The first thing to do in a car restoration project is to make a list of what needs to be done. You don’t want to miss something essential and risk damaging a new paint job, nor do you want to find out that your car now looks great but won’t run. Try breaking your list into two groups – ‘Things that can be done by yourself (with a little research)’ and ‘Things that a garage or shop will have to do’.
Here are some things to include on your list:
- Seats: If the seats are torn or worn, look for used seats in good shape. If you cannot find decent ones, consider reupholstering them or finding a pair of cool seat covers.
- Headliner: Make sure the headliner is not sagging or torn. You can order headliner material or buy a replacement with the back pad included.
- Carpet: Replace any carpet that is worn or badly soiled.
- Dash: If the dash cap is cracked, replace it. At the very least, get a good fitting dash cover.
- Weatherstripping: Check all of the rubber on the vehicle – including: the doors, the windows, the hood, and the trunk or hatch. If you find cracked or rotted rubber, look for signs of rust underneath.

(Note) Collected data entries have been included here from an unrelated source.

Simulation summary

- B1 ScS: DFT (r2SCAN) formation enthalpy -2.11 eV/atom; vs experiment: formation enthalpy = -413 kJ/mol, or -2.14 eV/atom (powder, 298 K, mass-loss Knudsen effusion)
- hexagonal YPtAl (space group P6̄2m): DFT (r2SCAN) formation enthalpy -1.21 eV/atom
- monoclinic Li₂Zr₅Se₈ (space group C2/m): DFT (r2SCAN) formation enthalpy -1.51 eV/atom
- tetragonal BaTl₂In₂ (space group I4/mmm): DFT (r2SCAN) formation enthalpy -0.41 eV/atom
- RaBaCu4As4 (space group C2/m): DFT (r2SCAN) formation enthalpy -0.58 eV/atom
- ScCoSn (space group P63/mmc): DFT (r2SCAN) formation enthalpy -0.41 eV/atom
- HfZr (space group Pnma): DFT (r2SCAN) formation enthalpy 0.01 eV/atom
- orthorhombic Na₂RhH₃ (space group Immm): DFT (r2SCAN) formation enthalpy -0.29 eV/atom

- Dents / Scratches: Make sure all dents and scratches are filled in or pounded out before painting.
- Engine: Make sure everything is working. Park the car over some white posterboard for a day or two to look for any kind of liquid spots. If the car has been sitting idle for an extended period of time, consider replacing all belts and rubber gaskets.
- Wheels / Tires: If the wheels are shabby-looking, you can replace them. Armor-All does wonders on weather-beaten tires. The old tried and true sugar water does the trick on most rims.

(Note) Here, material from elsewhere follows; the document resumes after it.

At the DFT-r2SCAN level, an O atom (bonded to 3 In and 1 Zn; 3.17 Å from the defect) at an O vacancy holding two H (charge 0; as two H on metals; the missing O was bonded to 1 In and 3 Zn; nearest metals Zn at 1.9 Å, Zn at 2.1 Å, In at 2.1 Å, Zn at 2.8 Å and Zn at 3.3 Å) in amorphous indium gallium zinc oxide with an atomic ratio of In:Ga:Zn = 3:1:1 (remark: not checked against measurements; a learned potential made the glass; with the core hole its sign may differ) shows an initial-state O 1s core-level binding energy shift relative to the O average in the defect-free film of -0.08 eV and an initial-state chemical shift of the O 1s XPS binding energy from the same atom's defect-free value of -0.05 eV.
According to PBE0-D3(BJ)//ωB97X-D3(BJ), the gas-phase dissociative ionization e⁻ + CuCl(PMe3) → Cu(PMe3) + Cl⁺ + 2 e⁻ (remark: not checked against measurements) has a thermochemical reaction threshold ΔE(0 K) of 18.07 eV.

With list of repairs in hand, you’re ready to tackle the project.
It’s best to proceed in the following order:
- Transmission: If there are problems with the gears, clutch, or slippage, get the transmission in running order and shifting properly. Replace the clutch and all gaskets.

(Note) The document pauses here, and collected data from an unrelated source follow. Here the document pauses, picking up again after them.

We ran hybrid DFT (HSE06) on the (101) face of Ti2Pd2InBi [No. 122] (TiBi termination above Pd and TiIn, from the bulk band edges) and found that its EA is 3.69 eV.
We ran DFT (r2SCAN) on the (010) face of olivine-type NaHoGeO4 (half a layer of Na termination above O, from the bulk band edges) (remark: 4f levels left out) and found that its EA is 2.14 eV.
When the (0001) face of PdGeF6 [No. 148] (half a layer of Pd termination above 3 F, from the bulk band edges) is calculated with hybrid DFT (HSE06), the EA is 5.70 eV.
When the (0001) face of Ca3Mg2Cu2As4 [No. 164] (Mg termination above As, from the bulk band edges) is calculated with DFT (r2SCAN), the EA is 1.94 eV.
When the (10-116) face of ordered ZnTe0.25Se0.75 [No. 160] (Zn4TeSe3 termination above Zn4TeSe3, from the bulk band edges) is calculated with r²SCAN+rVV10, the EA is 4.18 eV.
When the (100) face of Bi2Al4O9 [No. 55] (Bi termination above AlO2, from the bulk band edges) is calculated with hybrid DFT (HSE06), the EA is 1.52 eV.
We ran DFT (r2SCAN) on the (101) face of BaPr2MnS5 [No. 140] (S termination above BaMn, from the bulk band edges) (remark: 4f levels left out) and found that its EA is 3.03 eV.
We ran hybrid DFT (HSE06) on the (102) face of BaAgSeF [No. 129] (AgF termination above Se, from the bulk band edges) and found that its EA is 2.31 eV.
We ran r²SCAN+U on the (001) face of CaFeO2Cl [No. 12] (Cl termination above Ca, from the bulk band edges) and found that its EA is 3.52 eV.
We ran hybrid DFT (HSE06) on the (101) surface of Cs2WS4 [Pnma] (ending in 2 S over Cs, from the bulk band edges) and found that its EA is 3.01 eV.
We ran DFT (r2SCAN) on the (100) face of Cu2ZnSnSe2S2 [No. 42] (Cu2S2 termination above ZnSnSe2, from the bulk band edges) and found that its EA is 5.41 eV.
When the (010) face of marcasite-type iron diselenide (Se termination above Fe, from the bulk band edges) is calculated with DFT (r2SCAN), the EA is 4.23 eV.
We ran hybrid DFT (HSE06) on the (10-11) face of CaBe2As2 [No. 164] (Be termination above As, from the bulk band edges) and found that its EA is 2.62 eV.
We ran hybrid DFT (HSE06) on the (101) face of alpha-sodium amide [No. 70] (H termination above Na, from the bulk band edges) and found that its EA is 1.56 eV.
We ran hybrid DFT (HSE06) on the (011) face of CsKMo3O10 [No. 2] (O termination above O and CsO, from the bulk band edges) and found that its EA is 3.23 eV.
We ran DFT (r2SCAN) on the (001) surface of Cs2NaCo(CN)6 [P21/c] (ending in N over half a plane of Cs and C, from the bulk band edges) and found that its EA is 1.96 eV.
When the (110) face of Ag4P2S7 [No. 15] (S termination above Ag and 2 S, from the bulk band edges) is calculated with hybrid DFT (HSE06), the EA is 3.58 eV.
We ran hybrid DFT (HSE06) on the (100) face of FePdTeO6 [No. 102] (O termination above 2 O, from the bulk band edges) and found that its EA is 6.10 eV.
When the (10-14) surface of CaGa2As2 [R-3m] (ending in Ga over CaAs2, from the bulk band edges) is calculated with hybrid DFT (HSE06), the EA is 2.80 eV.
When the (102) face of Cu2BeSiSe4 [No. 121] (Cu2BeSiSe4 termination above Cu2BeSiSe4, from the bulk band edges) is calculated with DFT (r2SCAN), the EA is 4.12 eV.
When the (110) face of Ag2ScGaSe4 [No. 82] (AgGaSe2 termination above Se, from the bulk band edges) is calculated with r²SCAN+rVV10, the EA is 4.40 eV.
When the (011) face of PbP7 [No. 14] (P termination above Pb, from the bulk band edges) is calculated with hybrid DFT (HSE06), the EA is 3.44 eV.
When the (101) face of chalcopyrite copper aluminum diselenide (Se termination above Al, Se and Al, from the bulk band edges) is calculated with hybrid DFT (HSE06), the EA is 3.73 eV.
We ran hybrid DFT (HSE06) on the (011) surface of Pb6CdTeO10 [C2221] (ending in 2 Pb (out of Pb2O2) over 2 O (out of Pb2O2) and PbO, from the bulk band edges) and found that its EA is 2.76 eV.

- Engine: Make any needed changes or repairs once the transmission is back in place.
- Electrical: You may need to repair individual pieces of the car such as lights, switches, buttons, etc. Do this step once you’re sure the engine and transmission are in shape, so that you’ll know any electrical problems are the result of wiring and not mechanical issues.
- Suspension: Tackle any major suspension changes before you get too far into bodywork.
- Interior: While you can work on the interior any time, it’s best to do your inside cosmetic repairs before you start work on the body, especially if you’ll be replacing seats, carpet, or dash.
- Body: Don’t start priming and painting until all other elements of the car are sound. No one needs an “oops!” from someone not paying attention in a hustle-and-bustle automotive garage.
- Wheels: Wheels and tires can be replaced at any time. These can be expensive parts, so wait to buy them until after you’ve dealt with any mechanical issues.